AFP
Jerusalem
Israeli nationalists and police clashed with Palestinians in occupied East Jerusalem yesterday as crowds of Jewish hardliners marched across the city to mark the 48th anniversary of its capture.
Known as Jerusalem Day, the anniversary marks Israel’s seizure in the 1967 Six Day War and later annexation of mainly Arab East Jerusalem in a move never recognised by the international community.
Police said that two officers were wounded by Palestinian stone throwers and at least four protesters arrested near the walled Old City’s Damascus Gate.
Demonstrators were dispersed by baton-wielding police, some on horseback.
A police statement said that in one incident “several dozen Muslims scuffled with a group of Jews”.
Onlookers said that at least two Palestinians were wounded in various clashes and video footage showed a man being taken away on a stretcher by Red Crescent ambulance staff.
Police would not say how many jubilant Zionists were descending on the Old City’s Muslim Quarter on their way to pray at the Western Wall Jewish holy site but said “large crowds” were expected.
“They are coming here with the support of an extremist government that paid for their buses,” a Palestinian woman, Muna Barbar, said outside Damascus Gate.
The Palestinians want the eastern sector of the city as the capital of their promised state, and vigorously oppose any attempt to extend Israeli control.
But Israeli leaders have repeatedly vowed that the city will never again be split, calling it their “eternal, indivisible” capital.
“Israel has always been the capital of the Jewish people alone and not of any other people,” Prime Minister Benjamin Netanyahu said at an official Jerusalem Day ceremony.

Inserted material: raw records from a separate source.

Calculated properties

RPA@r2SCAN run on Nb-Cu compound NbCu2 (space group I4/mmm, no. 139) finished: ΔH_f = 0.08 eV atom⁻¹
SCAN+rVV10 run on MgS (space group P42/mnm) finished: ΔH_f = -1.67 eV atom⁻¹ [experiment: MgS (rock-salt, Fm-3m): formation enthalpy = -351 kJ/mol (298 K)]
LAK run on GaB2N2As (space group P3m1, no. 156) (remark: doubtful: it includes the strain energy of another functional's geometry) finished: ΔH_f = -0.07 eV atom⁻¹
HSE06 run on IrSi (iridium silicide) (space group P4/nmm, no. 129) finished: ΔH_f = -0.58 eV atom⁻¹ [experiment: IrSi (Pnma): formation enthalpy = -134 kJ/mol, or -0.694 eV/atom (298 K)]
r2SCAN+SOC run on AuCuF6 (gold copper fluoride) (space group R-3, no. 148) finished: ΔH_f = -1.36 eV atom⁻¹
RPA@r2SCAN run on seifertite (SiO2) (space group Pbcn) finished: ΔH_f = -2.89 eV atom⁻¹ [experiment: SiO2 (phase not stated): formation enthalpy = -217.7 kcal/mol (298 K, crystalline)]
r2SCAN run on Zr3Ru2NbN6 (zirconium ruthenium niobium nitride) (space group P3m1, no. 156) finished: ΔH_f = -1.07 eV atom⁻¹
revTPSS run on PdSnS3 (palladium tin sulfide) (space group C2/m, no. 12) (remark: doubtful: it includes the strain energy of another functional's geometry) finished: ΔH_f = -0.31 eV atom⁻¹
r2SCAN run on RbZnSb (rubidium zinc antimonide) (space group P6_3/mmc, no. 194) finished: ΔH_f = -0.51 eV atom⁻¹
r2SCAN run on Li2TlAs (lithium thallium arsenide) (space group Fm-3m, no. 225) finished: ΔH_f = -0.48 eV atom⁻¹
PBEsol run on Hf2CrN (hafnium chromium nitride) (space group R-3m, no. 166) (remark: doubtful: two programs disagree under PBEsol) finished: ΔH_f = -0.66 eV atom⁻¹
SevenNet-l3i5 (machine-learned potential) run on Fe4Ga3Ge (space group P4/mmm) finished: ΔH_f = -0.14 eV atom⁻¹
HSE06 run on AuCd2InSe4 (space group Cm) finished: ΔH_f = -0.56 eV atom⁻¹
r2SCAN run on MgGaAlSeSTe2 (space group P1, no. 1) finished: ΔH_f = -0.88 eV atom⁻¹
PBEsol run on FeCu3C6N6 (space group P-31m, no. 162) finished: ΔH_f = 0.35 eV atom⁻¹
PET-MAD-S 1.6 (machine-learned potential) run on Ba-Sr-Ca compound BaSr2Ca3 (space group P4/mmm, no. 123) finished: ΔH_f = 0.02 eV atom⁻¹
r2SCAN run on Hf3Se2 (hafnium selenide) (space group I4/mmm, no. 139) (remark: doubtful: it includes the strain energy of another functional's geometry) finished: ΔH_f = -1.07 eV atom⁻¹
r2SCAN run on Ti-Zn compound TiZn2 (space group P-3m1, no. 164) finished: ΔH_f = -0.16 eV atom⁻¹
HSE06 run on Hf2Zr2P (space group P-3m1) finished: ΔH_f = -0.49 eV atom⁻¹
HSE06 run on Ni-Au compound NiAu3 (space group P4/mmm, no. 123) (remark: doubtful: it includes the strain energy of another functional's geometry) finished: ΔH_f = 0.09 eV atom⁻¹
r2SCAN+D3(BJ)-ATM run on MgLiVO4 (magnesium lithium vanadium oxide) (space group Cmcm, no. 63) finished: ΔH_f = -2.76 eV atom⁻¹
BEEF-vdW run on Zr2PtSe3STe2 (space group Cm, no. 8) finished: ΔH_f = -0.85 eV atom⁻¹
HSE06 run on HfNbSe2Te2 (space group P-3m1, no. 164) (remark: doubtful: it includes the strain energy of another functional's geometry) finished: ΔH_f = -1.02 eV atom⁻¹
r2SCAN run on CdMg3O4 (cadmium magnesium oxide) (space group Cmmm, no. 65) finished: ΔH_f = -2.51 eV atom⁻¹
LDA run on W3TaRh2 (space group Fmm2) (remark: doubtful: it includes the strain energy of another functional's geometry) finished: ΔH_f = 0.06 eV atom⁻¹
LDA run on InAl7N5P3 (space group Pm, no. 6) finished: ΔH_f = -0.89 eV atom⁻¹
PET-OMAD-S (machine-learned potential) run on V2PdN (vanadium palladium nitride) (space group R3m, no. 160) finished: ΔH_f = -0.85 eV atom⁻¹
HSE06 run on PdCuO2 (space group R-3m) (remark: doubtful: the run may have ended in a false, metastable or unconverged electronic or spin state) finished: ΔH_f = -0.17 eV atom⁻¹
rMS-RPBEl run on SrPtAl2Si (strontium platinum aluminum silicide) (space group I4mm, no. 107) (remark: doubtful: it includes the strain energy of another functional's geometry) finished: ΔH_f = -0.74 eV atom⁻¹
r2SCAN run on SrRuIrAs2 (strontium ruthenium iridium arsenide) (space group I-4m2, no. 119) finished: ΔH_f = -0.77 eV atom⁻¹
PBEsol+D3(BJ) run on KAuS2 (space group P4/mbm) (remark: doubtful: it includes the strain energy of another functional's geometry) finished: ΔH_f = -0.66 eV atom⁻¹
SevenNet-0+D3(BJ) (machine-learned potential) run on CsRbLi4Cl6 (cesium rubidium lithium chloride) (space group C2/m, no. 12) finished: ΔH_f = -2.04 eV atom⁻¹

“A divided Jerusalem is a past memory: the future belongs to a complete Jerusalem which will not be divided again.”
Jerusalem Day is marked by a series of state ceremonies and an annual march through western Jerusalem and into the east side, which is predominantly attended by nationalist hardliners.
Every year, police deploy in strength to secure the march, which frequently provokes clashes.

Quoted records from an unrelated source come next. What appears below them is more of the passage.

Task: estimate the r²SCAN+rVV10 result for a neutral Cu-on-B antisite in CuB2SnO6 [P-1] (30-atom cell, from the pure elements) (remark: doubtful: it includes the strain energy of another functional's geometry).
Answer: defect formation enthalpy ΔHf 7.04 eV

Q: What does PBEsol give for MgTiZn [P4/nmm]?
A: The lowest zone-centre optic mode frequency (negative when imaginary) is 104.1 1/cm.

Q: What does PET-OMat-S (machine-learned potential) give for a neutral native silicon interstitial (Siᵢ) in Zr₃TiWSi₃ [P6̄c2, hexagonal] (vs. pure elements, 32 atoms/cell)?
A: The defect formation enthalpy ΔHf is 0.50 eV.

Task: estimate the PBEsol result for tetragonal scheelite BiVO4 [I41/a].
Answer: incompressibility 138 GPa
Experimentally, BiVO4 (C2/c) has a bulk modulus of 150 GPa.

Task: estimate the PBEsol result for a tin-for-arsenic substitution (Sn(As)) (next to 3 As, 2 Mo and 1 V) in VMoAs₄ [Cm, monoclinic] (1 out of 24).
Answer: mean density of states in a window of roughly ±0.4 eV centred on EF 0.446 states/eV per atom

Q: What does PBEsol give for the (11-20) surface of Ni3InBi [P-6m2] (8.5 Å film)?
A: The WF is 4.43 eV.

Task: estimate the PET-OMat-S+D3(BJ) (machine-learned potential) result for BiSbSSe2 [P2/m].
Answer: V/N 26.5 A^3/atom

Q: What does r2SCAN give for an indium-for-ruthenium substitution (In(Ru)) (site 1 of 2) in Ru₂IrCo₃ [Amm2, orthorhombic] (1 out of 12)?
A: The substitution energy is 0.31 eV.

Q: What does PET-OMAD-S (machine-learned potential) give for a silver-for-indium substitution (Ag(In)) in MgLa₃Pt₂AuIn₂ [Amm2, orthorhombic] (1 out of 8)?
A: The substitution energy is 0.58 eV.

Q: What does SOGGA give for a neutral fluorine interstitial (Fᵢ) in SrSiO₃ [Pm3̄m, cubic] (vs. pure elements, 40 atoms/cell) (remark: doubtful: it includes the strain energy of another functional's geometry)?
A: The defect formation enthalpy ΔHf is 3.49 eV.

Q: What does WC give for a neutral calcium-on-lead antisite defect (Ca(Pb)) (site 2 of 2) in CaPb₄S₅ [Immm, orthorhombic] (vs. pure elements, 30 atoms/cell) (remark: doubtful: it includes the strain energy of another functional's geometry)?
A: The defect formation enthalpy ΔHf is -3.26 eV.

Q: What does HSE06 give for an arsenic-for-tellurium substitution (As(Te)) (site 2 of 2) in ordered CdS₀.₂₅Te₀.₇₅ [Amm2, orthorhombic] (1 out of 12) (remark: doubtful: it includes the strain energy of another functional's geometry)?
A: The substitution energy is 1.91 eV.

Q: What does MACE-MPA-0 (machine-learned potential) give for Y₂SnN [R3̄m, rhombohedral]?
A: The V/N is 21.0 A^3/atom.

Task: estimate the MACE-MPA-0 (machine-learned potential) result for Co substituting for Zn in stannite Cu2ZnSiTe4 [I-42m] (1 in 4).
Answer: substitution energy 1.33 eV

Q: What does r2SCAN give for Pb substituting for S in S [P3221] (1 in 54) (remark: doubtful)?
A: The relative variation of the volume per atom is 0.715 %.

Q: What does r2SCAN give for a neutral Pt vacancy (4-fold site) in Ca2Pt3NiSi4 [P-4m2] (30-atom cell)?
A: The mean density of states in a window of roughly ±0.4 eV centred on EF is 0.439 states/eV per atom.

Task: estimate the r²SCAN+D3(BJ) result for a zirconium-for-titanium substitution (Zr(Ti)) (next to 3 Se and 3 Te) in Ti₂Pd₃Te₈Se₂ [P3m1, trigonal] (1 out of 6).
Answer: mean density of states in a window of roughly ±0.4 eV centred on EF 0.543 states/eV per atom

Q: What does PBEsol give for a chromium-for-silicon substitution (Cr(Si)) in wurtzite-stannite Cu₂HgSiS₄ (1 out of 4)?
A: The substitution energy is 0.82 eV.

Task: estimate the HSE06 result for a tin-for-phosphorus substitution (Sn(P)) (site 1 of 4) in ordered GaP₀.₅As₀.₅ [Pm, monoclinic] (1 out of 8) (remark: doubtful: it includes the strain energy of another functional's geometry).
Answer: substitution energy 2.24 eV

Task: estimate the PBEsol result for an iron-for-nickel substitution (Fe(Ni)) (site 2 of 3) in Sr₂Ni₄Ga₃Sn [C222, orthorhombic] (1 out of 12).
Answer: substitution energy 1.08 eV

Task: estimate the rVV10 result for As substituting for C in H3Sn2PCO3Cl2 [P-1] (1 in 4).
Answer: M_tot per cell 1 μB and maximum spin magnetic moment on a single atom 0.136 μB

Task: estimate the HSE06 result for the (101̄0) facet of Sc₃RuPt₂ [P3̄m1, trigonal] (slab thickness = 7.9 Å).
Answer: WF 3.54 eV

Task: estimate the RS-DDH result for an antimony-for-phosphorus substitution (Sb(P)) (site 2 of 4) in In₂GaP₂As [Cm, monoclinic] (1 out of 12).
Answer: calculated widest gap in the density of states around EF 0.888 eV and calculated HOMO-LUMO gap 0.888 eV

Task: estimate the PBEsol result for Pt₂Cu₅ [C2/c, monoclinic].
Answer: mean density of states in a window of roughly ±0.4 eV centred on EF 0.440 states/eV per atom, polycrystalline shear modulus in the Voigt-Reuss-Hill approximation 57.41 GPa, Young's modulus (Voigt–Reuss–Hill average) 157.1 GPa, Voigt-Reuss-Hill Poisson ratio ν_VRH 0.368, polycrystalline longitudinal sound velocity 4.533 km/s and polycrystalline transverse sound velocity 2.069 km/s

Task: estimate the HSE06 result for the (101) surface of LaAuO [P4/nmm] (10.6 Å film).
Answer: mean nearest-neighbor separation 2.519 Å, extent of the slab's atomic coordinates along the surface normal 8.959 Å and min. internuclear distance 2.300 Å

Q: What does HISS+SOC give for Hf₂ZrS₄Se₂ [Cm, monoclinic]?
A: The calculated band-gap energy is 1.74 eV.

Q: What does TASK give for a sheet of ThOI2 [R3m] (1 layer)?
A: The electron affinity is 3.55 eV.

Q: What does AM05 give for the (1 0 0) facet of La₂Sc₂BiSb [I4mm, tetragonal] (slab thickness = 4.5 Å)?
A: The calculated band-gap energy is 0.00 eV.

Task: estimate the r²SCAN+D3(BJ)-ATM result for a carbon-for-sulfur substitution (C(S)) (site 1 of 2) in 4H-ZnS (1 out of 16) (remark: doubtful: the moment doesn't fit the electron count, so bands are partly filled on this k-mesh).
Answer: M_tot per cell 1.748 μB and maximum spin magnetic moment on a single atom 0.751 μB

Task: estimate the HISS result for Y substituting for Sc in a sheet of ScSe2 (1 in 12).
Answer: calculated widest gap in the density of states around EF 3.045 eV and calculated HOMO-LUMO gap 3.045 eV

Q: What does DSH give for a rhenium-for-silicon substitution (Re(Si)) in wurtzite-derived BeSiN₂ (1 out of 8) (remark: doubtful)?
A: The calculated widest gap in the density of states around EF is 2.860 eV.

Task: estimate the MS1 result for a bismuth-for-germanium substitution (Bi(Ge)) in chalcopyrite ZnGeP₂ (1 out of 16) (remark: doubtful: it includes the strain energy of another functional's geometry).
Answer: substitution energy 2.29 eV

This year, two non-governmental organisations appealed to the Israeli High Court of Justice to change the route so the march would not pass through the Muslim Quarter.
But last week, the court rejected the appeal, noting it did so “with a heavy heart”.
In their ruling, the justices stressed there should be “zero tolerance” of anyone involved in violence, and that police should arrest anyone chanting “death to Arabs.”
Spokesman Micky Rosenfeld said “thousands of police” were in and around the Old City.
Police spokeswoman Luba Samri said both uniformed and undercover officers were on the streets.
“The police will show zero tolerance to any display of physical or verbal violence, will act with every means at its disposal against anyone disturbing the peace or rioting, who will be prosecuted to the full extent of the law,” she said.
Anti-racism group Tag Meir held a counter-demonstration outside city hall to protest against what it called the “march of hate”.
About a hundred participated, under the eye of a large police contingent and there were no disturbances.
The group said the annual march had become “a focus for extremist groups” and was routinely accompanied by “racist slurs and insults, destruction of property and physical violence against the Palestinian residents of Jerusalem”.
“This year we say a loud and clear ‘No to the violence, the hatred and the incitement’ which threaten the delicate fabric of daily life in Jerusalem,” it said.
The group said its supporters would walk through the Muslim Quarter handing out flowers to residents as a gesture of peace and co-existence.
It was one of the two NGOs which unsuccessfully petitioned the Supreme Court to change the route of the march.
Israeli police officers scuffle with a Palestinian as they disperse a protest near Damascus Gate outside Jerusalem’s Old City yesterday.